The 68-year-old cartoonist, who whipped up an outcry across the Muslim world with his 2007 sketch of the Prophet Muhammad as a dog, had lived in a secret location since the February 14 attempt on his life.
 
 
Omar El-Hussein, a Dane of Palestinian origin, fired a series of shots at a Copenhagen cultural centre that was hosting a debate on free speech attended by the cartoonist, killing 55-year-old filmmaker Finn Nørgaard.
 
The gunman later shot dead 37-year-old Jewish man Dan Uzan outside a synagogue before being killed by police. 
 
 
On Saturday, Vilks emerged in public to receive a prize awarded by the Danish Free Press Society (Trykkefrihedsselskabet). The prize handover was supposed to have been part of the February 14th debate at the Krudttønden cultural centre. 
 
Saturday's ceremony was held under tight police surveillance at Christianborg.
 
When receiving the award, Vilks described himself not as an activist for freedom of speech but as a symbol.
 
"They say of me: he fights for freedom of expression, he does not give in.
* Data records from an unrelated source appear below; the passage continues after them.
Computed values

crystal & symmetry & system & theory & result \\
\hline
C54 titanium digermanide & - & -1.5% uniaxial strain along [001] & DFT (PBEsol) & average DOS within approximately ±0.2 eV of the Fermi level 0.342 states/eV per atom; energy difference ΔE with respect to the unstrained lattice 3.089 meV/atom; uniaxial stress (+ tensile, − compressive) -4.619 GPa \\
CaIrGaSi & R3m & - & r²SCAN+rVV10 & average DOS within approximately ±0.2 eV of the Fermi level 0.470 states/eV per atom; average vF 6.426 10⁵ m/s \\
Zr3Pt2RhZn3 & P-62m & - & HISS & average DOS within approximately ±0.2 eV of the Fermi level 0.467 states/eV per atom \\
WFe3Si2 & P4/mmm & +1.5% uniaxial strain along [100], other dimensions held & DFT (PBEsol) & average DOS within approximately ±0.2 eV of the Fermi level 0.530 states/eV per atom; energy difference ΔE with respect to the unstrained lattice 3.905 meV/atom; uniaxial stress (+ tensile, − compressive) 7.435 GPa \\
Pt₅Ge & C2/m, no. 12 & - & r2SCAN meta-GGA & average DOS within approximately ±0.2 eV of the Fermi level 0.789 states/eV per atom \\
ScTi₄Cu & P4/mmm, no. 123 & - & DFT (PBEsol) & average DOS within approximately ±0.2 eV of the Fermi level 1.001 states/eV per atom; modulus of rigidity (Hill average) 44.66 GPa; isotropic Young's modulus in the Voigt–Reuss–Hill (VRH) scheme 116.7 GPa; elastic constant C11 174.3 GPa; elastic constant C12 42.87 GPa; elastic constant C13 82.87 GPa \\
TiWCN & I4₁md, no. 109 & - & vdW-DF2 & average DOS within approximately ±0.2 eV of the Fermi level 0.585 states/eV per atom \\
Mo₃Ru₂Cu₃ & P-4m2, no. 115 & - & r2SCAN meta-GGA & average DOS within approximately ±0.2 eV of the Fermi level 0.755 states/eV per atom \\
TiIr2Cu & P4/mmm & - & SCAN+rVV10 & average DOS within approximately ±0.2 eV of the Fermi level 0.787 states/eV per atom; average vF 3.078 10⁵ m/s \\
LuCuGa & P63/mmc & - & HSE06 hybrid DFT & average DOS within approximately ±0.2 eV of the Fermi level 0.361 states/eV per atom; modulus of rigidity (Hill average) 56.99 GPa; isotropic Young's modulus in the Voigt–Reuss–Hill (VRH) scheme 140.0 GPa; elastic constant C11 188.2 GPa; elastic constant C12 51.83 GPa; elastic constant C13 51.62 GPa \\
NbPt₃ & Pm-3m, no. 221 & - & LDA+SOC & average DOS within approximately ±0.2 eV of the Fermi level 1.377 states/eV per atom \\
Mn₅Fe & P-62m, no. 189 & - & DFT-LDA & average DOS within approximately ±0.2 eV of the Fermi level 1.241 states/eV per atom \\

But the reality is the opposite: I am the most passive of them all," he said, according to Ritzau.
 
"I have now inherited this role of being the symbol of the freedom of expression," he added.
 
The right-leaning association itself is controversial, with some accusing it of Islamophobia.
 
It had previously also conferred a similar award to Kurt Westergaard – the cartoonist who drew the most infamous of the Jyllands-Posten Muhammad caricatures – as well as to former Jyllands-Posten culture editor Flemming Rose, who published the caricatures that sparked demonstrations across the Muslim world.
 
 
The Danish Free Press Society is currently selling Vilks' cartoon of Muhammad as a dog and an offshoot of the group is also selling works by another controversial Swedish artist, Dan Park. The Malmö-based Park had nine posters banned by the Swedish state after he was found guilty on charges of inciting racial agitation and defamation.
 
After much controversy and even death threats, Park's forbidden works were displayed in Copenhagen – first in Christiansborg and later in an Østerbro locale. 
 
The Danish Free Press Society was founded in 2004 by outspoken Islam critic Lars Hedegaard, who himself survived a 2013 assassination attempt.